PROMPT ▸
From the text on climate change and agriculture, list every topic named after the colon in the title that begins "Climate Change in the Midwest".

PASSAGE TO READ ▸
-- Opening Marker --
Climate Change in the Midwest: Impacts, Risks, Vulnerability, and Adaptation

By S. C. Pryor | Go to book overview

3.
Vulnerability and Adaptability of Agricultural
Systems in the Southeast United States to
Climate Variability and Climate Change

K. T. INGRAM, J. W. JONES, J. J. O’BRIEN,
M. C. RONCOLI, C. FRAISSE, N. E. BREUER,
W. L. BARTELS, D. F. ZIERDEN, AND D. LETSON


introduction

Climate change is a global phenomenon, but its impacts are not uniform across the globe. Thus, the impacts of climate change, as well as vulnerabilities and appropriate adaptation measures, must be addressed on a local or regional scale. Agricultural systems have great adaptive capacity but are highly sensitive to climate change. Prior research has suggested that climate change is more likely to adversely affect agriculture in the southern parts of the United States than in the north (Adams et al. 1999). Here, we focus on vulnerability and adaptation in the context of climate change over the southeast United States (SE), thus providing a counterpoint to the Midwestern focus of this book and articulating some successful strategies that might be adopted within the Midwest.
-- Closing Marker --
DATA SHOWN ▸
-- Opening Marker --
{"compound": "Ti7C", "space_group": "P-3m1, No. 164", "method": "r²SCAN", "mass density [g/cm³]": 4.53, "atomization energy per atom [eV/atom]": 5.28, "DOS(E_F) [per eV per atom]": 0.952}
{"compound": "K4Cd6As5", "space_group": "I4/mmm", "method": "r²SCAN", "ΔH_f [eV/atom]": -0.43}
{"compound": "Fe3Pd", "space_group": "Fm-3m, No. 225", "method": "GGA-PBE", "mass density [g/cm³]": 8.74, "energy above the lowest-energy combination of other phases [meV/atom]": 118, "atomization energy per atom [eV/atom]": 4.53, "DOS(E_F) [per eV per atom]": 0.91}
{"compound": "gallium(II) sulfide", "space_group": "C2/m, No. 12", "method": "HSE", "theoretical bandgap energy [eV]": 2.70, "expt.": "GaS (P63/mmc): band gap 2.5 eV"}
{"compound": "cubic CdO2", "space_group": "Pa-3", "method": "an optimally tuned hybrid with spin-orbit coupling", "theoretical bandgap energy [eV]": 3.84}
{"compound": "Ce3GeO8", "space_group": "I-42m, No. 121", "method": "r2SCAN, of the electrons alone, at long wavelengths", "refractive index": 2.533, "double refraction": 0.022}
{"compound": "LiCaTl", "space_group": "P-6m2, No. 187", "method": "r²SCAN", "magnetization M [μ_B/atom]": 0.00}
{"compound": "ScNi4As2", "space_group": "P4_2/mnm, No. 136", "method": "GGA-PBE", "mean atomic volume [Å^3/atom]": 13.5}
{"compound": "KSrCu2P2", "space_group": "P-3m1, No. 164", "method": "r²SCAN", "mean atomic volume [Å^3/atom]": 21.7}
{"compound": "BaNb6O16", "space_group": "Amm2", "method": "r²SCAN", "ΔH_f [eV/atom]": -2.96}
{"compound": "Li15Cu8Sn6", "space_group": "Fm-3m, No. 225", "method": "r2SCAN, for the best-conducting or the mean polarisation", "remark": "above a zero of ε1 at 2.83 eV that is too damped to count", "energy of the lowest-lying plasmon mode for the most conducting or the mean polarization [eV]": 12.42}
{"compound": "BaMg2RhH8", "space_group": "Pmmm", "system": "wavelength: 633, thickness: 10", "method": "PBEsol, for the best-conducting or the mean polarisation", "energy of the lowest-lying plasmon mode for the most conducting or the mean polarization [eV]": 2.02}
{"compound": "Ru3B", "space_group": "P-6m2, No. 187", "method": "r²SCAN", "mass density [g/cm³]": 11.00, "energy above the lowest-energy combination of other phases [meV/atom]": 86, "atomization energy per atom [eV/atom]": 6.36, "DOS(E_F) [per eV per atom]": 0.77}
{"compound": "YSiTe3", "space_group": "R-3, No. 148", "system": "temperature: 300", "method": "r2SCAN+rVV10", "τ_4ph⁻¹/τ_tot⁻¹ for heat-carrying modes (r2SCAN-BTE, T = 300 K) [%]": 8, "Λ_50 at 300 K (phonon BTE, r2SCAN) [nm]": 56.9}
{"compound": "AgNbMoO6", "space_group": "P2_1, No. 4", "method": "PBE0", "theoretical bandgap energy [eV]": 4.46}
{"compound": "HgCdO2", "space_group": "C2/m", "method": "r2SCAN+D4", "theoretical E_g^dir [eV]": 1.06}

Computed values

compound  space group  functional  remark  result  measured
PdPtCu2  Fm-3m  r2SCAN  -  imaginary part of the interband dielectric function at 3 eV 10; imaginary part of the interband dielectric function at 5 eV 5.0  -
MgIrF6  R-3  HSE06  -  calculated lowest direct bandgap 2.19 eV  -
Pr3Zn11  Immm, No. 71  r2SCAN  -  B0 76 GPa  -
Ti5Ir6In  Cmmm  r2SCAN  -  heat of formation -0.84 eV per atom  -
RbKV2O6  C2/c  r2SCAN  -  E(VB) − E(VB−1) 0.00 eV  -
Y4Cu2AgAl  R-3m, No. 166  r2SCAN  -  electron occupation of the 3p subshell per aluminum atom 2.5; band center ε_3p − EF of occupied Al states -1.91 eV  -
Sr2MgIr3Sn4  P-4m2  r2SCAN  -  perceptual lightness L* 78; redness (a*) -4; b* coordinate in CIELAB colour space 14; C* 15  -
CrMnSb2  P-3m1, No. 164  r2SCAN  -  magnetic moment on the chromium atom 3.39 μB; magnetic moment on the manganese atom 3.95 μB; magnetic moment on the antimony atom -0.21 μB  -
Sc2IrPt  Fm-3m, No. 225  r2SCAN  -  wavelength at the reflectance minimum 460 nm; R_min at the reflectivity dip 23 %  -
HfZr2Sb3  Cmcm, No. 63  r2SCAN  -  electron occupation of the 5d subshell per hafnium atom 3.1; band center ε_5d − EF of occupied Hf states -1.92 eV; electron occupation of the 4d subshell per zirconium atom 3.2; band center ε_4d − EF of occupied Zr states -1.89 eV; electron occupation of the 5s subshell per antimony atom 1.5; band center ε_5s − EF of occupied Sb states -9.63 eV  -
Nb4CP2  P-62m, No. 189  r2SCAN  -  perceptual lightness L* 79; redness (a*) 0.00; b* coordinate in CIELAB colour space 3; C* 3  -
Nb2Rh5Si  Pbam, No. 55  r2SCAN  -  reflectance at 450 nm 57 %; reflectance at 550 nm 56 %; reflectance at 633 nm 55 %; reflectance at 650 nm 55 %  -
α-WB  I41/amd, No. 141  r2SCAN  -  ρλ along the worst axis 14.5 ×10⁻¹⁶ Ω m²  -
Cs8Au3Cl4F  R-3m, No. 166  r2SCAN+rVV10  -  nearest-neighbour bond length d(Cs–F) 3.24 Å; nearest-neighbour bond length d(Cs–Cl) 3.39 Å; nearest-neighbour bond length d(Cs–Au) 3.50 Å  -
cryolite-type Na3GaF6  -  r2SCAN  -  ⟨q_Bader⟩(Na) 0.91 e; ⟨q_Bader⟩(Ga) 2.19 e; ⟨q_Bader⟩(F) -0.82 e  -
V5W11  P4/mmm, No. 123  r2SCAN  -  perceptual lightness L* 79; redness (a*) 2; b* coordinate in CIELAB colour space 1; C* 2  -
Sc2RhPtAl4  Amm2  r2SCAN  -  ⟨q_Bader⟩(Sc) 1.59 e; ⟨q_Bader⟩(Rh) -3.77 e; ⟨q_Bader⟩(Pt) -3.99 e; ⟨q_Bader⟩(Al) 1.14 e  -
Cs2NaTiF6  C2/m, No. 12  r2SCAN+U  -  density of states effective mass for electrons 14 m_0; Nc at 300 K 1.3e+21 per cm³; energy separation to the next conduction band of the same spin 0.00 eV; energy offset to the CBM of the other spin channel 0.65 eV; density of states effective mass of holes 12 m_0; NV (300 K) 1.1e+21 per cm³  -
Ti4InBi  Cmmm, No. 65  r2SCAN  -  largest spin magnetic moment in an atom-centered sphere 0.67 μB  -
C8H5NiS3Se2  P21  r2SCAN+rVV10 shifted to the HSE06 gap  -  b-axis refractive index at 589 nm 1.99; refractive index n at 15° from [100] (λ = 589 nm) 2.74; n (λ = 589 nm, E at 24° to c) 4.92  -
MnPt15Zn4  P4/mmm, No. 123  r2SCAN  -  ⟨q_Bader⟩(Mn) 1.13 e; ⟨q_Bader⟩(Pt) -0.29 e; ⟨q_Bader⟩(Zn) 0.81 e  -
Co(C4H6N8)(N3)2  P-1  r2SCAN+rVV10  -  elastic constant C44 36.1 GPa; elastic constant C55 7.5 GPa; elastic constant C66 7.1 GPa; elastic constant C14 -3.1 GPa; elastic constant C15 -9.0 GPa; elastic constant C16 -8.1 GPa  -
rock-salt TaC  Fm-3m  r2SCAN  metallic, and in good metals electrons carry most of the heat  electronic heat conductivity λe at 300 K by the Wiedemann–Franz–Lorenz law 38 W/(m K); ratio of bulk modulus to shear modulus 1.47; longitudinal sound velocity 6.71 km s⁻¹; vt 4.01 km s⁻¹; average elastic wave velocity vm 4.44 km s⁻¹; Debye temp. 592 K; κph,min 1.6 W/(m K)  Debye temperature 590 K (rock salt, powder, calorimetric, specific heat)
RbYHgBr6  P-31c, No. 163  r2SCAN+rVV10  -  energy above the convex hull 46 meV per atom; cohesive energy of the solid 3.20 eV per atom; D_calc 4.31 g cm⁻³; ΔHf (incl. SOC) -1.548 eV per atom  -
-- Closing Marker --
-- Opening Marker --
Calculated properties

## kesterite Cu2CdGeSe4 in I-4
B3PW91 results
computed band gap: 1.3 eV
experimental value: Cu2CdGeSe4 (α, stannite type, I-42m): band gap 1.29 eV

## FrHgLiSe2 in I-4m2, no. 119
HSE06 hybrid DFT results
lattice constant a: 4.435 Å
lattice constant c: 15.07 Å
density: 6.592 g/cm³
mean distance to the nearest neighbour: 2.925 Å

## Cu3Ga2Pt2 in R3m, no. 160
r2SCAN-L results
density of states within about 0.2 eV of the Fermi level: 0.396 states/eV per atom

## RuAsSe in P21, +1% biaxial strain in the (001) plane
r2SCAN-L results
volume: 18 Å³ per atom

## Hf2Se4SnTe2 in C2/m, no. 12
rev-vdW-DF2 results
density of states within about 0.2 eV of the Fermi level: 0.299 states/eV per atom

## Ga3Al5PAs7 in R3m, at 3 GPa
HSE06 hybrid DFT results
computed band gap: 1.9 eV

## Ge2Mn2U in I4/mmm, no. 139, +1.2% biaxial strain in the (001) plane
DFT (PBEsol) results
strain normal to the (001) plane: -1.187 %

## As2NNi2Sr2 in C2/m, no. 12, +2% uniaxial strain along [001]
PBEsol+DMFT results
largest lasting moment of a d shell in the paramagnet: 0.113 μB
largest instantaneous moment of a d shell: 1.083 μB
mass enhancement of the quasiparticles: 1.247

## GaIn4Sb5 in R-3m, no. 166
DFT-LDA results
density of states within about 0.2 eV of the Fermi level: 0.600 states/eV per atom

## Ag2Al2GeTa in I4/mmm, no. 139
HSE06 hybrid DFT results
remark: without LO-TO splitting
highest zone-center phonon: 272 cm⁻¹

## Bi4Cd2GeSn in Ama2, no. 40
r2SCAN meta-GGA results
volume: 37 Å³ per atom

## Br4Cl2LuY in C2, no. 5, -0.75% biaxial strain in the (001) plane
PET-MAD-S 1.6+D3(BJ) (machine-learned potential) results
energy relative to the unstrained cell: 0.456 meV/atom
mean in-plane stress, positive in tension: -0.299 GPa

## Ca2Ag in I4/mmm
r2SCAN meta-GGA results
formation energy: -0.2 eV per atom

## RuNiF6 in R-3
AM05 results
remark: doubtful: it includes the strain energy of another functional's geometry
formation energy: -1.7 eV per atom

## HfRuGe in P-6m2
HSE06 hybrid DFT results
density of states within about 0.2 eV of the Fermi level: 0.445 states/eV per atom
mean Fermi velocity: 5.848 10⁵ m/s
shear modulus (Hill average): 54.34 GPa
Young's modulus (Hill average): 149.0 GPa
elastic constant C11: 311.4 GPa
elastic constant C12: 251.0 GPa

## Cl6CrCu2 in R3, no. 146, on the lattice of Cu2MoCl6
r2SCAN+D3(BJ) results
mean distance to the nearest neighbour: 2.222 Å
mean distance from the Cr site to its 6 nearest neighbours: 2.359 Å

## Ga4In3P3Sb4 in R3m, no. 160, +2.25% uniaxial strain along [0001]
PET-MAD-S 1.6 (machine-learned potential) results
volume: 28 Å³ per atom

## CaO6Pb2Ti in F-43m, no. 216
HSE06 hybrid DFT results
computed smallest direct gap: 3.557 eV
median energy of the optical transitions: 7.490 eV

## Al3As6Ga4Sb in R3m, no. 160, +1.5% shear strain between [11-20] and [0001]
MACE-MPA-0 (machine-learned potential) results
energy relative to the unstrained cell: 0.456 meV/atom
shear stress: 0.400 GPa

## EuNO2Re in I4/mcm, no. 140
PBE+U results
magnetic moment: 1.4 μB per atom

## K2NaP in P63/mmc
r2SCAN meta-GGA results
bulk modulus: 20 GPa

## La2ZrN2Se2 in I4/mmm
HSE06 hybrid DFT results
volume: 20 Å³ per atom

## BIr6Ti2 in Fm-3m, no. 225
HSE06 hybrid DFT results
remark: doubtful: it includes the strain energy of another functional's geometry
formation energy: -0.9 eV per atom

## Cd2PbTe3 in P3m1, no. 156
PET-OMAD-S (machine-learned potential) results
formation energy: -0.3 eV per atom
-- Closing Marker --
WRITTEN ANSWER ▸
- Impacts
- Risks
- Vulnerability
- Adaptation